U.S. DOLLAR: WHAT THE FED EXPECTS

The price action in the currency market over the past 24 hours suggests that foreign exchange traders may have already gone into holiday mode. Intraday trading ranges are beginning to shrink and the performance of the dollar was mixed against the key currencies. For example, the dollar traded higher against the British pound and commodity currencies (AUD, NZD, CAD) but fell against the euro, Japanese Yen and Swiss Franc. Although U.S. equities ended the NY trading session in negative territory, it was off its lows. With the holiday looming in the U.S., forex traders are hesitant about taking the dollar to a fresh year to date low against the euro and Japanese Yen. However the fact that the EUR/USD remains above 1.49 and USD/JPY is trading at a one month low suggests that we could see further losses in the U.S. dollar. Federal Reserve Expects a Jobless Recovery According to the minutes of the November 4th monetary policy meeting, Fed officials have grown increasingly aware of the risks associated with low interest rates and a weak dollar. Some of the FOMC members noted the possibility of negative side effects that might result from very low interest rates such as excessive risk taking in financial markets or an unanchoring of inflation expectations. Although the likelihood of this happening is “relatively low,” they are telling the markets that they will keep an eye on these risks. As for the dollar, so far the Fed believes that the decline is orderly but they are growing wary of the falling dollar’s impact on inflation. In other words, low rates and a weak dollar are not immediate threats, but the Fed is closely watching the effects of these two dynamics on the economy. The risks to growth are roughly balanced with financial market trends supporting the recovery but capital spending is likely to be subdued. Commercial real estate poses a downside risk to their forecast of a stronger economy over the next 2 years. The central bank also released their latest economic forecasts. As indicated by the table below, the Fed revised their growth and inflation forecast upwards and revised their unemployment forecast downward. Unfortunately, the central bank expects unemployment to remain “quiet elevated” throughout the recovery which means that they do not expect to return to the 4 to 5 percent unemployment rates that we enjoyed between 2007 and 2008 within the next 2 years. In other words, the Fed expects a jobless recovery.

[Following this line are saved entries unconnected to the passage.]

DFT results

At the r²SCAN+rVV10 level, BaC2F2O6Pb2 (R-3m) shows a nearest neighbours (C–O) of 1.29 Å, a nearest neighbours (Pb–F) of 2.22 Å and a nearest neighbours (Ba–O) of 2.82 Å.
At the r²SCAN level, orthorhombic O3W (Pbcn) shows a nearest neighbours (W–O) of 1.76 Å.
According to r²SCAN+U, coffinite (O4SiU) has a nearest neighbours (Si–O) of 1.64 Å and a nearest neighbours (U–O) of 2.30 Å.
According to r²SCAN, Na3NpO4 (Fmmm) has a nearest neighbours (Np–O) of 1.97 Å and a nearest neighbours (Na–O) of 2.37 Å.
At the r²SCAN level, CaMgO4Si olivine shows a nearest neighbours (Si–O) of 1.62 Å, a nearest neighbours (Mg–O) of 2.08 Å and a nearest neighbours (Ca–O) of 2.29 Å.
At the r²SCAN+rVV10 level, KLaS2 (R-3m) shows a nearest neighbours (La–S) of 2.91 Å and a nearest neighbours (K–S) of 3.23 Å.
At the r²SCAN level, ScAl3C3 (P63/mmc) shows a nearest neighbours (Al–C) of 1.93 Å and a nearest neighbours (Sc–C) of 2.42 Å.
At the r²SCAN level, As4GeS8 (F-43m) shows a nearest neighbours (Ge–S) of 2.22 Å and a nearest neighbours (As–S) of 2.43 Å.
According to r²SCAN, YbZn2 (Imma) has a nearest neighbours (Zn–Zn) of 2.56 Å and a nearest neighbours (Yb–Zn) of 3.05 Å.
According to r²SCAN+U, O7PV3 (R3m) has a nearest neighbours (P–O) of 1.52 Å and a nearest neighbours (V–O) of 1.90 Å.
At the r²SCAN level, Cs2O3Zr (Cmcm) shows a nearest neighbours (Zr–O) of 1.92 Å and a nearest neighbours (Cs–O) of 3.06 Å.
At the r²SCAN+rVV10 level, Ba2I2O (Ibam) shows a nearest neighbours (Ba–O) of 2.51 Å and a nearest neighbours (Ba–I) of 3.59 Å.
According to r²SCAN, CuZnGaSe3 (Cm) has a nearest neighbours (Ga–Se) of 2.38 Å, a nearest neighbours (Cu–Se) of 2.39 Å and a nearest neighbours (Zn–Se) of 2.43 Å.
At the r²SCAN+U level, BiCoO6Ru (P312) shows a nearest neighbours (Co–O) of 1.89 Å, a nearest neighbours (Ru–O) of 1.92 Å and a nearest neighbours (Bi–O) of 2.29 Å.
According to r²SCAN, filled skutterudite Fe4P12U has a nearest neighbours (Fe–P) of 2.22 Å and a nearest neighbours (U–P) of 2.95 Å.
According to r²SCAN, Nb3O24Y11 (P1) has a nearest neighbours (Nb–O) of 1.91 Å and a nearest neighbours (Y–O) of 2.16 Å.
According to r²SCAN, PdSc (Pm-3m) has a nearest neighbours (Sc–Pd) of 2.85 Å.
According to r²SCAN, PtSbYb (F-43m) has a nearest neighbours (Pt–Sb) of 2.84 Å and a nearest neighbours (Yb–Pt) of 2.84 Å.
At the r²SCAN level, KBe2B3O7 (C2/c) shows a nearest neighbours (B–O) of 1.33 Å, a nearest neighbours (Be–O) of 1.56 Å and a nearest neighbours (K–O) of 2.78 Å.
According to r²SCAN+rVV10, SV2 (P4/nmm) has a nearest neighbours (V–S) of 2.37 Å.
At the r²SCAN level, beta-AlNaO2 shows a nearest neighbours (Al–O) of 1.76 Å and a nearest neighbours (Na–O) of 2.30 Å.
At the r²SCAN level, ordered Rb0.5Li0.5F (C2/c) shows a nearest neighbours (Li–F) of 1.80 Å and a nearest neighbours (Rb–F) of 2.82 Å.
At the r²SCAN level, B2InO6Sc (R-3) shows a nearest neighbours (B–O) of 1.38 Å, a nearest neighbours (Sc–O) of 2.12 Å and a nearest neighbours (In–O) of 2.18 Å.
According to r²SCAN, Pa3P4 (I-43d) has a nearest neighbours (Pa–P) of 2.83 Å.
According to r²SCAN, O7Rb6Si2 (P21/c) has a nearest neighbours (Si–O) of 1.63 Å and a nearest neighbours (Rb–O) of 2.79 Å.
According to r²SCAN, Mg2O4Pd (Cmmm) has a nearest neighbours (Pd–O) of 2.00 Å and a nearest neighbours (Mg–O) of 2.12 Å.
According to r²SCAN, Rb2NaBiF6 (Fm-3m) has a nearest neighbours (Na–F) of 2.24 Å, a nearest neighbours (Bi–F) of 2.25 Å and a nearest neighbours (Rb–F) of 3.18 Å.
At the r²SCAN level, CaCdGe (P-62m) shows a nearest neighbours (Cd–Ge) of 2.77 Å and a nearest neighbours (Ca–Ge) of 3.06 Å.
According to r²SCAN, Li2ZnSnS4 (Pc) has a nearest neighbours (Zn–S) of 2.33 Å, a nearest neighbours (Sn–S) of 2.40 Å and a nearest neighbours (Li–S) of 2.42 Å.
According to r²SCAN, CsK2O8P2Yb (P-3m1) has a nearest neighbours (P–O) of 1.51 Å, a nearest neighbours (Yb–O) of 2.21 Å, a nearest neighbours (K–O) of 2.66 Å and a nearest neighbours (Cs–O) of 3.23 Å.
At the r²SCAN level, Al3B4EuO12 (C2) shows a nearest neighbours (B–O) of 1.36 Å, a nearest neighbours (Al–O) of 1.84 Å and a nearest neighbours (Eu–O) of 2.33 Å.
According to r²SCAN, CuPt-type In0.5Ga0.5P has a nearest neighbours (Ga–P) of 2.35 Å and a nearest neighbours (In–P) of 2.50 Å.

First-principles data

amorphous SiO2 with one OH group to six Si (modelled as Si36O75H6), reaction Si-O + H2 → Si-H + H-O of one molecule with one Si-O bond, at one 1.64 Å bond picked for a low transition state, with the attacked Si bonded to 4 O, and the leaving O to 2 Si at an angle of 120° to the bond, with the molecule beside it, before it reacts; r2SCAN+rVV10 (remark: the glass is a bond-switching model); distance from the attacked Si to the leaving O 1.64 Å; distance from the attacked Si to the molecule's attacking H 5.68 Å; distance from the molecule's attacking H to the transferred H 0.75 Å; distance from the leaving O to the transferred H 5.42 Å
organosilicate glass (SiCOH) with CH2 as a quarter of its bridges (modelled as Si32C16O48H32), reaction Si-O + HF → Si-F + H-O of one molecule with one Si-O bond, at one 1.62 Å bond picked for a low product, with the attacked Si bonded to 4 O, and the leaving O to 2 Si at an angle of 162° to the bond, in the product; r2SCAN+rVV10 (remark: the glass is a bond-switching model); distance from the attacked Si to the leaving O 2.94 Å; distance from the attacked Si to the molecule's F 1.59 Å; distance from the molecule's F to the transferred H 3.28 Å; distance from the leaving O to the transferred H 0.97 Å
porous organosilicate glass (SiCOH) with two methyl groups to three Si (modelled as Si27C18O45H54), reaction Si-O + HF → Si-F + H-O of one molecule with one Si-O bond, at one 1.63 Å bond picked for a low product, with the attacked Si bonded to 3 O and 1 C, and the leaving O to 2 Si at an angle of 138° to the bond, in the product; r2SCAN+rVV10 (remark: the glass is a bond-switching model); distance from the attacked Si to the leaving O 3.73 Å; distance from the attacked Si to the molecule's F 1.61 Å; distance from the molecule's F to the transferred H 1.88 Å; distance from the leaving O to the transferred H 0.97 Å
amorphous Si2N2O, reaction Si-O + NH3 → Si-NH2 + H-O of one molecule with one Si-O bond, at one 1.67 Å bond picked for a low product, with the attacked Si bonded to 2 O and 2 N, and the leaving O to 2 Si at an angle of 89° to the bond, in the product; r2SCAN+rVV10 (remark: a learned potential made the glass; other bonds change too); distance from the attacked Si to the leaving O 3.93 Å; distance from the attacked Si to the molecule's N 1.74 Å; distance from the molecule's N to the transferred H 4.00 Å; distance from the leaving O to the transferred H 0.97 Å
borophosphosilicate glass with a 3:2:14 molar ratio of boron to phosphorus to silicon (model composition Si28B6P4O75), reaction Si-O + HF → Si-F + H-O of one molecule with one Si-O bond, at one 1.61 Å bond picked for a low product, with the attacked Si bonded to 4 O, and the leaving O to 1 B and 1 Si at an angle of 130° to the bond, with the molecule beside it, before it reacts; r2SCAN+rVV10 (remark: the glass is a bond-switching model); distance from the attacked Si to the leaving O 1.63 Å; distance from the attacked Si to the molecule's F 3.43 Å; distance from the molecule's F to the transferred H 0.95 Å; distance from the leaving O to the transferred H 1.67 Å
PSG with a 1:8 P:Si atomic ratio (modeled as Si32P4O74), reaction Si-O + HF → Si-F + H-O of one molecule with one Si-O bond, post-reaction structure for one scissile bond (1.6 Å, chosen for a low TS), attacked Si center bound to 4 O, leaving-group O to 2 Si at 147° to the scissile bond; r2SCAN+rVV10 (remark: the glass is a bond-switching model; the molecule splits at another bond first); distance from the attacked Si to the leaving O 2.98 Å; distance from the attacked Si to the molecule's F 1.58 Å; distance from the molecule's F to the transferred H 2.61 Å; distance from the leaving O to the transferred H 0.99 Å
B-doped silica glass with B/Si = 4/15 (simulated as Si30B8O72), reaction Si-O + HF → Si-F + H-O of one molecule with one Si-O bond, post-reaction structure for one scissile bond (1.63 Å, chosen for a low TS), attacked Si center bound to 4 O, leaving-group O to 2 Si at 133° to the scissile bond; r2SCAN+rVV10 (remark: the glass is a bond-switching model); distance from the attacked Si to the leaving O 3.65 Å; distance from the attacked Si to the molecule's F 1.61 Å; distance from the molecule's F to the transferred H 1.61 Å; distance from the leaving O to the transferred H 0.96 Å
amorphous silicon oxycarbide with 9% C and no H (modelled as Si42C10O64), reaction Si-O + HCl → Si-Cl + H-O of one molecule with one Si-O bond, at one 1.63 Å bond picked as typical, with the attacked Si bonded to 4 O, and the leaving O to 2 Si at an angle of 134° to the bond, with the molecule beside it, before it reacts; r2SCAN+rVV10 (remark: the glass is a bond-switching model); distance from the attacked Si to the leaving O 1.64 Å; distance from the attacked Si to the molecule's Cl 2.97 Å; distance from the molecule's Cl to the transferred H 1.32 Å; distance from the leaving O to the transferred H 2.30 Å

U.S. Economic Data Indicative of Uneven Recovery The latest economic reports confirm the uneven recovery in the U.S. economy. Third quarter GDP was revised from 3.5 to 2.8 percent in the third quarter. Personal consumption took the biggest hit with growth revised to 2.9 percent from 3.4 percent. According to S&P/Case-Shiller, house prices rose for the fifth consecutive month. The house price index stabilized which can still be considered positive. However the Richmond Fed index took a big tumble which suggests that the recovery in the manufacturing sector may be slowing. Consumer confidence edged higher but the Conference Board’s report is at odds with prior sentiment surveys. With the U.S. markets closed on Thursday, Wednesday will be a particularly data heavy day. Personal income, spending, durable goods, PCE, jobless claims, new home sales and the final University of Michigan Consumer Sentiment survey are due for release. Overall, we believe that the odds are skewed towards stronger reports given the rise in retail sales in October and the improvement in the manufacturing ISM survey earlier this month.